The draft regulation would put in place a framework to investigate the use of forced labour in companies’ supply chains. If it is proven that a company has used forced labour, all import and export of the related goods would be halted at the EU’s borders and companies would also have to withdraw goods that have already reached the EU market. These would then be donated, recycled or destroyed.
Reversal of burden of proof in high-risk cases
MEPs amended the Commission proposal to task the Commission with creating a list of geographical areas and economic sectors at high risk of using forced labour. For goods produced in these high-risk areas, the authorities would no longer need to prove that people have been forced to work, as the burden of proof would fall on companies.
Remediation and wider definitions
The committees also want goods that have been removed from the market to be allowed back on only after the company demonstrates it has stopped using forced labour in its operations or supply chain and remedied any relevant cases.
MEPs have also updated and widened the definitions used in the text. Particularly, the definition of forced labour would be aligned to ILO standards and include “all work or service which is exacted from any person under the menace of any penalty and for which the said person has not offered himself or herself voluntarily”.

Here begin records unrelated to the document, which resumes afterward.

Simulation summary

When a (010)-oriented MnPt$_5$ surface [#65] (11.7 Å thick film) is calculated with GGA-PBEsol, the surface energy is 2.06 J/m².
When a (001)-oriented MoSn$_2$O$_6$ surface [#136] (9.7 Å thick film) is calculated with GGA-PBEsol, the surface energy is 0.25 J/m².
When a (11$\bar{2}$0)-oriented CaCuSb surface [#194] (8.8 Å thick film) is calculated with r²SCAN+SOC, the surface energy is 0.93 J/m².
We ran PBEsol+D3 on a (11$\bar{2}$0)-oriented CsClF$_6$ surface [#166] (11.4 Å thick film) (remark: doubtful: it includes the strain energy of another functional's geometry) and found that its surface energy is 0.29 J/m².
When a (11$\bar{2}$0)-oriented Sr$_3$Ni$_3$Ga$_4$ surface [#160] (5.1 Å thick film) is calculated with HSE (remark: doubtful: it includes the strain energy of another functional's geometry), the surface energy is 1.00 J/m².
We ran GGA-PBEsol on a (100)-oriented Ru$_5$Rh surface [#12] (4.7 Å thick film) and found that its surface energy is 3.30 J/m².
When a (001)-oriented CsBeF$_3$ surface [#19] (12.9 Å thick film) is calculated with r²SCAN-L (remark: doubtful: it includes the strain energy of another functional's geometry), the surface energy is 0.14 J/m².
When a (100)-oriented Sr$_3$AsSb surface [#59] (7.1 Å thick film) is calculated with mBEEF (remark: doubtful: it includes the strain energy of another functional's geometry), the surface energy is 0.74 J/m².
We ran HSE on a (100)-oriented TiWCu surface [#129] (7.8 Å thick film) (remark: doubtful: it includes the strain energy of another functional's geometry) and found that its surface energy is 2.94 J/m².
When a (100)-oriented CoSn$_4$ surface [#125] (12.4 Å thick film) is calculated with HSE (remark: doubtful: it includes the strain energy of another functional's geometry), the surface energy is 0.87 J/m².
When a (010)-oriented double perovskite MgLa$_2$ZrO$_6$ surface (5.8 Å thick film) is calculated with TM (remark: doubtful: it includes the strain energy of another functional's geometry), the surface energy is 1.32 J/m².
When a (001)-oriented VMo$_4$ surface [#12] (5.3 Å thick film) is calculated with HSE03 (remark: doubtful: it includes the strain energy of another functional's geometry), the surface energy is 3.39 J/m².
When a (101)-oriented Hf$_5$Mn$_4$Fe surface [#123] (12.2 Å thick film) is calculated with GGA-PBEsol, the surface energy is 2.42 J/m².
We ran PET-OMat-S (machine-learned potential) on a (101)-oriented PrFe$_2$Si$_2$ surface [#139] (7.3 Å thick film) and found that its surface energy is 1.83 J/m².
When a (11$\bar{2}$0)-oriented Sn$_2$AsTe surface [#160] (8.2 Å thick film) is calculated with SCAN+rVV10 (remark: doubtful: it includes the strain energy of another functional's geometry), the surface energy is 0.50 J/m².
When the (110) surface of La3Pt4Ge2 [C2/m] (8.0 Å film) is calculated with r²SCAN, the surface energy is 1.26 J/m².
When a (11$\bar{2}$0)-oriented SnGe$_3$S$_2$Se$_2$ surface [#160] (9.8 Å thick film) is calculated with GGA-PBEsol, the surface energy is 0.36 J/m².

Co-rapporteur Samira Rafaela (Renew, NL) said: “Forced labour is a grave human rights violation. The ban that we have voted for today will be essential in blocking products made using modern slavery and taking away the economic incentive for companies to engage in forced labour. It will protect whistle-blowers, provide remedy to victims, and defend our businesses and SMEs from unethical competition. Our text includes strong provisions on a database and is gender-responsive, all key elements for sustained impact.”
After the vote, co-rapporteur Maria-Manuel Leitão-Marques (S&D, PT) said: “27.6 million workers worldwide suffer from forced labour, a kind of modern slavery – we should dedicate this victory to them. We have ensured that products made with forced labour are banned from the internal market until workers are compensated for the harm done to them. Banning forced labour also protects companies who follow the rules from unfair competition. Finally, we make it easier to prove state-imposed forced labour.”
The two committees adopted the draft report with 66 votes for, 0 against and 10 abstentions. Plenary will now have to confirm it as the EP’s negotiating mandate and then, once Council also adopts its position, talks can start over the final shape of the regulation.
Parliament is also working on other pieces of legislation promoting decent work and responsible business, such as the proposal on the directive on Corporate Sustainability Due Diligence, currently being negotiated. The proposal on banning products made with forced labour specifically focuses on product surveillance.